Ask the Experts: What is the one piece of career-related advice that you would provide to a student or recent graduate searching for a part-time, seasonal, internship, and entry-level job? was originally published on College Recruiter.
First Answer:
Put your strongest credentials near the top of your resume. Whether it is coursework, projects, volunteering, GPA or strong “soft skills” lead with what you are best at. Keep tweaking your resume until it generates some –callbacks (phone screens), so you can tell your story in more detail.
— Jeff Dunn, Campus Relations Manager, Intel Corporation
Second Answer:
My advice would be a bad paraphrase of JFK:
Ask not what the company can do for you but what you can do for the company. Too many graduates forget to fully tailor their application approach in a bespoke way for the company they are applying for, and also tend to major on how the job/internship will benefit them rather than what value they will add to the organization. Focus on what you’ll bring and why you particularly want to work for that exact company.
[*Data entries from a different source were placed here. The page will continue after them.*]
When a neutral Si-on-Ge antisite in Si6C5Ge in C222 (48-atom cell) is calculated with r2SCAN+D3(BJ), the theoretical widest gap near the Fermi level is 0.451 eV and the theoretical gap between filled and empty levels is 0.451 eV.

We ran DFT-HSE06 on the (010) surface of Pb4SSeTe2 in Cm (6.6 Å film) and found that its theoretical smallest direct gap is 1.107 eV.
Within SevenNet-l3i5 (machine-learned potential), the yttrium scandium tantalum oxide YScTa2O8 in P2 is found to have an E_form of -3.21 eV per atom.

the sodium aluminum oxide Na7Al3O8 in P-1 was studied in DFT-PBEsol, where its E_form equals -2.18 eV per atom.

ordered Zn0.25Cd0.75O in Pm-3m was studied in DFT-PBEsol, where its E_form equals -1.07 eV per atom.

the rubidium calcium hafnium selenide Rb2CaHfSe4 in C2/m was studied in DFT-PBEsol, where its E_form equals -1.49 eV per atom.

α-N4Si3 was studied in DFT-PBE (remark: doubtful: it includes the strain energy of another functional's geometry), where its E_form equals -1.00 eV per atom. In experiments on it, the formation enthalpy is -828.7 kJ/mol, or -1.227 eV/atom (powder, 298.15 K, fluorine combustion calorimetry).

Pd4ZnAl in Pmn21 was studied in PET-MAD-S 1.6 (machine-learned potential), where its E_form equals -0.67 eV per atom.

Within MACE-MPA-0 (machine-learned potential), PtBiTe in P213 is found to have an E_form of -0.37 eV per atom.

Within PW91, As2Ga5N2P in Cm (remark: doubtful: it includes the strain energy of another functional's geometry) is found to have an E_form of -0.21 eV per atom.

A free-standing 2D crystal of Cu2S2Se2W in Cmm2 (1 layer thick) was studied in PET-MAD-S 1.6+D3(BJ) (machine-learned potential), where its E_form equals -0.37 eV per atom.

ordered Hg0.5Zn0.5Se in R3m was studied in DFT-PBE, where its E_form equals -0.45 eV per atom.

Within rev-vdW-DF2, ScAgGe in P-62m (remark: doubtful: it includes the strain energy of another functional's geometry) is found to have an E_form of -0.55 eV per atom.

ordered ZrSn0.5Ge0.5SiN4 in Pm was studied in AM05 (remark: doubtful: it includes the strain energy of another functional's geometry), where its E_form equals -0.70 eV per atom.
Calculated properties

When Hf3Te2 (I4/mmm) is calculated with HSE06 hybrid DFT, the mean density of states in a window of roughly ±0.4 eV centred on E_F is 0.397 states/eV per atom.

We ran r²SCAN+D3(BJ) on a bismuth atom occupying a selenium lattice site (Bi_Se) (site 5 of 5) in Pt5S3Se5Te2 (P3m1) (20% Bi substitution) and found that its cell parameter a is 3.765 Å, its length of lattice vector c is 25.73 Å, its average bond length at the dopant site (3 nearest neighbors) is 2.749 Å and its relative change in volume per atom is -0.364 %.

Calculated properties

According to HSE06, Sr₃Sb₂O₈ in No. 166 (-1% isotropic strain within the (0001) plane) has a calculated Eg (direct) of 4.471 eV.

At the LDA level, AlScMgTe₄ in No. 82 (uniaxial [110] strain of -0.5%) shows a calculated Eg (direct) of 1.533 eV.

According to PBEsol, ZnS (zinc sulphide) in No. 136 has a calculated Eg (direct) of 2.239 eV. In experiments on ZnS (zincblende, F-43m), the band gap is 3.8 eV (direct).

According to r2SCAN+rVV10, Al₂Ge₂TeSe in No. 10 has a calculated Eg (direct) of 1.250 eV.

According to HSE06, Pb₃Be₂S₃Se₂ in No. 44 has a calculated Eg (direct) of 0.269 eV.

At the PBEsol level, Mo₄ZrHfO₁₆ in No. 5 (-1% isotropic strain within the (001) plane) shows a calculated Eg (direct) of 2.960 eV.

According to evGW0@r2SCAN, Nb₃SbO₈F₄ in No. 25 has a calculated Eg (direct) of 4.108 eV.

According to PBE0-1/3, ZrHfSr₂F₁₂ in No. 21 (cell parameters taken from Ba₂HfZrF₁₂) has a calculated Eg (direct) of 10.47 eV.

— Martin Edmondson, CEO, Gradcore
Third Answer:
My one piece of advice is that ALL work experience counts. Don’t hold out for your dream internship or even your dream entry-level job. You will switch jobs, positions, and careers many times throughout your lifetime. Nike says, “just do it.” I say, “just start somewhere.” Each experience matters and each experience helps you build skills.
Fourth Answer:
In my role as a digital marketer, I would advise students or recent graduate to fully explore every career-related channel a company has to offer. To make an educated and career decision, it is important to understand how a company works and values its employers inside and outside the workplace.
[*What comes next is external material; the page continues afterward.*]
Calculated properties

HSE06+SOC run on double perovskite Ba2MgWO6 (space group Fm-3m, #225), positive charge carriers (holes) finished: maximum S²σ/τ at 300 K = 37 ×10¹⁰ W/(m K² s), maximum S²σ/τ at 600 K = 65 ×10¹⁰ W/(m K² s), maximum S²σ/τ at 900 K = 77 ×10¹⁰ W/(m K² s)
r²SCAN run on alpha-RuP4 finished: square root of the a-axis mean-square displacement of Ru at 298 K = 0.053 Å, b-axis RMS displacement of Ru at 298 K = 0.053 Å, square root of the c-axis mean-square displacement (MSD) of Ru at 298 K = 0.050 Å, square root of the a-axis mean-square displacement of P at 298 K = 0.061 Å, b-axis RMS displacement of P at 298 K = 0.060 Å, square root of the c-axis mean-square displacement (MSD) of P at 298 K = 0.060 Å
r2SCAN+rVV10 run on ordered SrSe0.2S0.8 (space group C2/m, #12) finished: root-mean-square displacement of Sr along one axis at 298 K = 0.091 Å, root-mean-square displacement of Se along one axis at 298 K = 0.090 Å, root-mean-square displacement of S along one axis at 298 K = 0.092 Å
r²SCAN run on Ca3SiO5 (space group P63mc, #186) (remark: signs depend on the cell's orientation) finished: piezoelectric stress coefficient e15 = 0.18 C/m2, piezoelectric stress coefficient e31 = 0.61 C/m2, piezoelectric stress coefficient e33 = -0.94 C/m2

— Lorenz V. Esposito, Digital Marketing Specialist, Potentialpark
Fifth Answer:
Make it count. By that I mean, get all you can out of the experience.
- Where possible, seek out a job that taps into something you’re curious about. Interested in drones? Check out what jobs are involved in drone pilot training. Spend hours on YouTube? Look into jobs at a local video production company. Planning to be an entrepreneur? Look for small business owners locally who need some end of year or seasonal help so you can see up close what it’s like to run a business.
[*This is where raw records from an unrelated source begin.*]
First-principles data

Y4As3P in Pm-3m, cubic by r²SCAN → frequency of the lowest Γ-point optical mode (negative values denote imaginary frequencies) 98.21 cm⁻¹
Cs2NpBr6 in Fm-3m, cubic by LDA+U → net magnetic moment μ 0.3 μB per atom
CF4 phase II, under 1.5 GPa by HSE06+D3 → calculated band gap 12.2 eV
VSn2S3Te2Se in Cm, monoclinic, keeping the TaSn2S3Te2Se lattice by MS0 → net magnetic moment μ 0.1 μB per atom
Ge2Sn2STe3 in P4/mmm, tetragonal by r²SCAN → spectral reflectance at 589 nm 70.59 %, refractive index at 589 nm 3.870, Im(ñ) at 589 nm 5.378, refractive index at 193 nm 1.294, Im(ñ) at 193 nm 1.423
TiSnPtTe6 in Cm, -3.6% biaxial strain in the (010) plane by rev-vdW-DF2 (remark: doubtful: two programs disagree under rev-vdW-DF2) → energy relative to the unstrained structure 15.02 meV atom⁻¹
NaCd2AlTe4 in I-42m by MACE-MPA-0+D3(BJ) (machine-learned potential) (remark: doubtful: it relaxed to a cell whose proportions differ from the given one's by over 8%) → Hill-averaged shear modulus GH 6.19 GPa, VRH Young's modulus 16.99 GPa, elastic tensor component C11 55.23 GPa, elastic tensor component C12 28.77 GPa, elastic tensor component C13 28.14 GPa, elastic tensor component C33 20.42 GPa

- Think about what you want to get out of the experience. Are there skills you want to learn? People you want to talk to? Types of work you want to try? Craft this ahead of time, and add to it while at your job so you’re learning about what fits you every step of the way. It’ll make bigger decisions down the line far easier.
- Make the most of the jobs you hate. Ideally, these will be short-lived, but spending time getting clear on WHAT you hate about the work, the environment, the management style, the commute, the industry and so on helps you avoid more of this later on. I’ve learned far more from these jobs than I did from most of the others.
Sixth Answer:
Skip the entry-level jobs. They waste your time because the pay is low, people don’t respect entry-level employees, and the jobs take a long time to get because there are so many people with no experience and it’s difficult for hiring managers to figure out who to hire when no one is particularly qualified.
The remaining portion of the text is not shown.